Vital Stats

October 9, 1941

Grenada, MS

University of Mississippi, B.A. 1963;
JD 1967.

Married to Patricia Lott, two children.


Majority Leader, United States Senate

Attorney 1967-68;
Administrative Assistant to U.S. Rep. William Colmer, 1968-72;
U.S. House of Reps., 1972-1988


SR-487 Russell Bldg.
Washington, D.C., 20510-2403
telephone: (202) 224-6253
fax: (202) 224-2262





Trent Lott


Trent Lott has a reputation as one of the more ambitious and conservative Republicans on the Hill, yet he hides it beneath the refined veneer of a gregarious facilitator with strong tactical skills.

Lott honed his Southern charm as a male cheerleader at the University of Mississippi where he also learned his politics. After law school, Lott joined the office of conservative Mississippi Democrat Rep. William Colmer and soon became a top aide. When Colmer retired in 1972, he encouraged Lott to run for his seat despite the fact that Lott ran as a Republican.

Lott's charm and ambition helped him to move through the ranks to House minority whip. Along the way, Lott was the youngest member of the House Judiciary Committee in 1974, staunchly defending President Richard Nixon during the impeachment proceedings.

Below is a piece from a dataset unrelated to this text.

| Crystal | Space group | Case | Method | Result | lab value |
|---|---|---|---|---|---|
| chalcopyrite BeSnP2 | - | - | derived from AMSET without the carriers' screening of phonons (r2SCAN's bands fitted to HSE06's, with spin-orbit coupling), and from the phonons' Boltzmann equation (r2SCAN) | figure of merit zT at 900 K and optimal hole doping, with κ_l scaled from its 300 K value 0.381 | - |
| Mn2Pd9Sb | P4/mmm | (001) surface | r2SCAN | surface energy 1.3 J/m² | - |
| Mg2CdSe3 | Cmc21 | temperature: 300 | r2SCAN+rVV10 | maximum directional lattice thermal conductivity at 300 K from the Boltzmann transport equation with r2SCAN 6.24 W/(m K); directionally averaged lattice thermal conductivity κ_l at 300 K for a monoisotopic composition (Peierls–Boltzmann equation, r2SCAN) 5.59 W/(m K); Γ_4ph/Γ_total of heat-carrying phonons (r2SCAN+vdW, 300 K) 16.8 %; thermal-conductivity-weighted median phonon mean free path at 300 K from r2SCAN BTE calculations 103.1 nm; lattice thermal conductivity along the a axis at 300 K from the Boltzmann transport equation with r2SCAN 4.89 W/(m K); κ_L along b at 300 K (r2SCAN, phonon BTE) 5.12 W/(m K) | - |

In 1988, Lott won the Senate seat vacated by seven-term conservative Democrat John Stennis. Lott's record in the Senate has been that of a social conservative, hawkish on military matters, in favor of a balanced budget amendment and strongly opposed to abortion. Lott was a strong believer in the supply-side economic proposals of the Reagan Administration.

After Bob Dole's retirement from the Senate, Lott fought a tough battle against fellow Mississippian Thad Cochran for the position of majority leader. Lott stated at the time that "The torch has been passed, but the flame is the same."

Since his election, Lott has been a pragmatic leader and has compromised with Democrats to pass the minimum wage increase and welfare reform.

More openly partisan than Dole, Lott nonetheless has a pragmatic streak that allows him to negotiate and compromise when necessary. Lott also has a close relationship with House Speaker Newt Gingrich dating back to his time as minority whip. Lott acted as an intermediary between the party leadership and Gingrich's vocal and fiery young Republican followers.

Much of Clinton's success in his second term will depend on his ability to get along with Lott. With the gain in Republican-held Senate seats, as well as Gingrich's ethics investigations, Lott is the most powerful man in Congress. Many speculate that Lott's ambition will eventually drive him toward a run at the White House.